It takes a generation or two to find out what are the passages in a great writer which are to become commonplaces in literature and conversation. It is to be remembered that Emerson is one of those authors whose popularity must diffuse itself from above downwards. And after all, few will dare assert that “The Vanity of Human Wishes” is greater as a poem than Shelley’s “Ode to the West Wind,” or Keats’s “Ode to a Nightingale,” because no line in either of these poems is half so often quoted as
“To point a moral or adorn a tale.”
We cannot do better than begin our consideration of Emerson’s poetry with Emerson’s own self-estimate. He says in a fit of humility, writing to Carlyle:—
“I do not belong to
the poets, but only to a low department of
literature, the reporters,
suburban men.”
But Miss Peabody writes to Mr. Ireland:—
“He once said to me,
’I am not a great poet—but whatever
is of me
is a poet.’”
These opposite feelings were the offspring of different moods and different periods.

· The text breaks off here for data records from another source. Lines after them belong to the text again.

Relaxed surfaces of AgAuGa2Te4 (I-4)

Miller indices refer to the conventional cell with roughly a = 6.3 Å, c = 12.1 Å. A slab's termination, or an adsorbate's site, needn't be the most stable one. Unless it was free, the lattice is the bulk crystal's, which may come from another functional.

A (101) slab (3 Ag, 3 Au, 6 Ga and 12 Te atoms), relaxed in r2SCAN+rVV10 with the first 10 atoms held:
24
Lattice="6.271 0 0 -3.1355 6.8285 0 0 0 30.3319" pbc="T T F"
Au 3.136 2.694 11.99
Te 1.581 0.596 12.771
Ga 0 5.389 13.383
Te -1.479 3.318 14.063
Ga 0 1.255 14.776
Te 1.555 6.067 15.398
Ag 3.136 3.949 16.168
Te 1.479 1.866 16.871
Au 0 6.643 17.561
Te -1.555 4.545 18.342
Te 1.642 3.51 7.31
Te -1.494 6.15 8.239
Ga 2.754 1.618 8.576
Ga 0.009 4.221 9.192
Te 4.853 2.083 9.961
Ag -2.958 6.683 10.496
Te 1.486 4.766 11.312
Ga -0.004 2.513 18.952
Te 4.815 0.407 19.631
Ga 3.224 5.211 20.422
Te 1.688 3.074 20.913
Ag 2.776 0.484 21.422
Au -0.175 4.426 22.068
Te -2.191 5.839 22.8

A (101) slab (3 Ag, 3 Au, 6 Ga and 12 Te atoms), relaxed in r2SCAN+rVV10 with the first 10 atoms held:
24
Lattice="6.271 0 0 -3.1355 6.8285 0 0 0 30.3421" pbc="T T F"
Te 1.555 6.067 12
Ag 3.136 3.949 12.771
Te 1.479 1.866 13.474
Au 0 6.643 14.164
Te -1.555 4.545 14.944
Ga 0 2.509 15.556
Te 4.792 0.438 16.236
Ga 3.136 5.204 16.949
Te 1.555 3.187 17.571
Ag 3.136 1.069 18.342
Te 1.016 4.613 7.589
Ag 3.037 6.183 8.204
Au 2.902 3.43 9.013
Te 1.766 0.748 9.408
Ga 0.091 5.407 9.894
Te -1.391 3.36 10.736
Ga 0.04 1.199 11.355
Te -1.681 5.809 19.053
Au 0.222 3.941 19.813
Te 4.832 1.764 20.399
Ga 3.105 6.436 21.15
Ga 2.712 2.226 21.773
Te 1.552 4.518 22.069
Te 1.618 0.309 23.028

A (110) slab (3 Ag, 3 Au, 6 Ga and 12 Te atoms), relaxed in r2SCAN+rVV10 with the first 8 atoms held:
24
Lattice="7.514 0 0 -2.2803 7.1596 0 0 0 25.6116" pbc="T T F"
Te 3.818 2.635 11.634
Ga 3.757 0 11.706
Au -1.14 3.58 11.706
Te -1.015 6.301 11.779
Ga 0 0 13.924
Ag 2.617 3.58 13.924
Te 2.735 6.33 13.87
Te 0.033 2.633 13.977
Te -1.131 6.152 6.719
Te 3.784 2.732 7.336
Ga 6.052 3.934 7.895
Au 3.207 0.071 7.953
Ag -1.975 6.918 9.224
Te 0.11 2.613 9.468
Ga 2.568 3.571 9.499
Te 2.762 6.209 9.62
Te -0.981 6.222 15.994
Ga 6.271 3.601 16.105
Te 3.855 2.571 16.227
Au 1.993 6.659 16.438
Ga 2.3 4.154 17.592
Ag 7.037 0.259 17.692
Te 0.064 2.947 18.265
Te 2.643 6.263 18.982

A (102) slab (5 Ag, 5 Au, 10 Ga and 20 Te atoms), relaxed in r2SCAN+rVV10 with the first 8 atoms held:
40
Lattice="6.271 0 0 0 17.4497 0 0 0 23.2438" pbc="T T F"
Te 4.792 2.038 11.597
Ga 0 4.218 11.614
Au 0 8.58 11.614
Te 4.614 10.744 11.615
Ag 0 12.942 11.614
Te 4.69 15.195 11.56
Ga 0 17.305 11.614
Te 4.716 6.342 11.684
Te 4.633 2.271 6.492
Te 4.79 6.427 7.132
Te 4.402 15.241 7.164
Te 4.585 10.632 7.323
Ag 5.783 0.058 7.827
Ga 5.701 4.091 7.904
Au 5.639 13.028 7.877
Ga 5.825 8.537 8.2
Au 4.09 2.148 9.065
Ag 3.154 6.191 9.387
Te 1.603 13.049 9.392
Ga 3.083 15.274 9.357
Te 1.669 0.028 9.543
Te 1.487 4.01 9.457
Te 1.726 8.607 9.515
Ga 3.084 10.916 9.462
Te 1.426 4.223 13.803
Te 1.646 8.477 13.797
Ga 3.066 10.66 13.754
Te 1.753 13.003 13.782
Te 1.424 17.212 13.815
Ag 3.185 2.1 13.899
Ga 3.169 6.256 13.88
Au 3.639 15.352 14.032
Ga 5.926 12.831 15.229
Ga 5.493 17.046 15.18
Au 5.45 3.845 15.376
Ag 5.72 8.289 15.37
Te 4.596 10.745 15.904
Te 4.313 6.149 16.16
Te 4.442 1.594 16.304
Te 4.802 14.832 16.423

A (110) slab (6 Ag, 6 Au, 12 Ga and 24 Te atoms), relaxed in r2SCAN+rVV10 with the first 24 atoms held:
48
Lattice="8.8685 0 0 0 12.1321 0 0 0 27.8102" pbc="T T F"
Te 2.289 1.528 11.634
Te 6.724 7.594 11.634
Ag 0 0 11.688
Ga 4.434 0 11.688
Te 6.579 1.528 11.742
Ga 0 6.066 11.688
Ag 4.434 6.066 11.688
Te 2.145 7.594 11.742
Te 8.815 4.538 13.833
Te 4.381 10.605 13.833
Au 2.217 3.033 13.905
Ga 6.651 3.033 13.905
Ga 2.217 9.099 13.905
Au 6.651 9.099 13.905
Te 4.488 4.538 13.977
Te 0.054 10.605 13.977
Ga 0 0 16.122
Ag 4.434 0 16.122
Te 6.724 1.528 16.069
Ag 0 6.066 16.122
Ga 4.434 6.066 16.122
Te 2.289 7.594 16.069
Te 2.145 1.528 16.176
Te 6.579 7.594 16.176
Te 6.45 1.929 6.738
Te 1.981 1.814 7.425
Ag 4.475 0.654 8.035
Ga 8.43 1.313 8.215
Te 8.6 10.801 8.86
Au 6.759 2.916 9.314
Te 4.586 4.67 9.326
Te 0.15 4.667 9.513
Ga 2.448 3.265 9.575
Te 4.291 10.557 9.589
Ga 6.679 9.689 10.142
Au 1.541 9.767 10.396
Au 7.327 3.701 17.415
Ga 2.19 3.623 17.669
Te 4.577 4.491 18.221
Ga 6.42 9.331 18.235
Te 8.718 10.733 18.297
Au 2.109 8.982 18.496
Te 4.282 10.736 18.484
Te 0.268 4.735 18.95
Ga 0.439 7.379 19.595
Ag 4.393 6.72 19.775
Te 6.888 7.88 20.385
Te 2.419 7.995 21.072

Here is a fragment, written at the age of twenty-eight, in which his self-distrust and his consciousness of the “vision,” if not “the faculty, divine,” are revealed with the brave nudity of the rhythmic confessional:—
“A dull uncertain brain,
But gifted yet to know
That God has cherubim who go
Singing an immortal strain,
Immortal here below.
I know the mighty bards,
I listen while they sing,
And now I know
The secret store
Which these explore
When they with torch of genius pierce
The tenfold clouds that cover
The riches of the universe
From God’s adoring lover.
And if to me it is not given
To fetch one ingot thence
Of that unfading gold of Heaven
His merchants may dispense,
Yet well I know the royal mine
And know the sparkle of its
ore,
Know Heaven’s truth from lies that
shine,—
Explored, they teach us to
explore.”
These lines are from “The Poet,” a series of fragments given in the “Appendix,” which, with his first volume, “Poems,” his second, “May-Day, and other Pieces,” form the complete ninth volume of the new series. These fragments contain some of the loftiest and noblest passages to be found in his poetical works, and if the reader should doubt which of Emerson’s self-estimates in his two different moods spoken of above had most truth in it, he could question no longer after reading “The Poet.”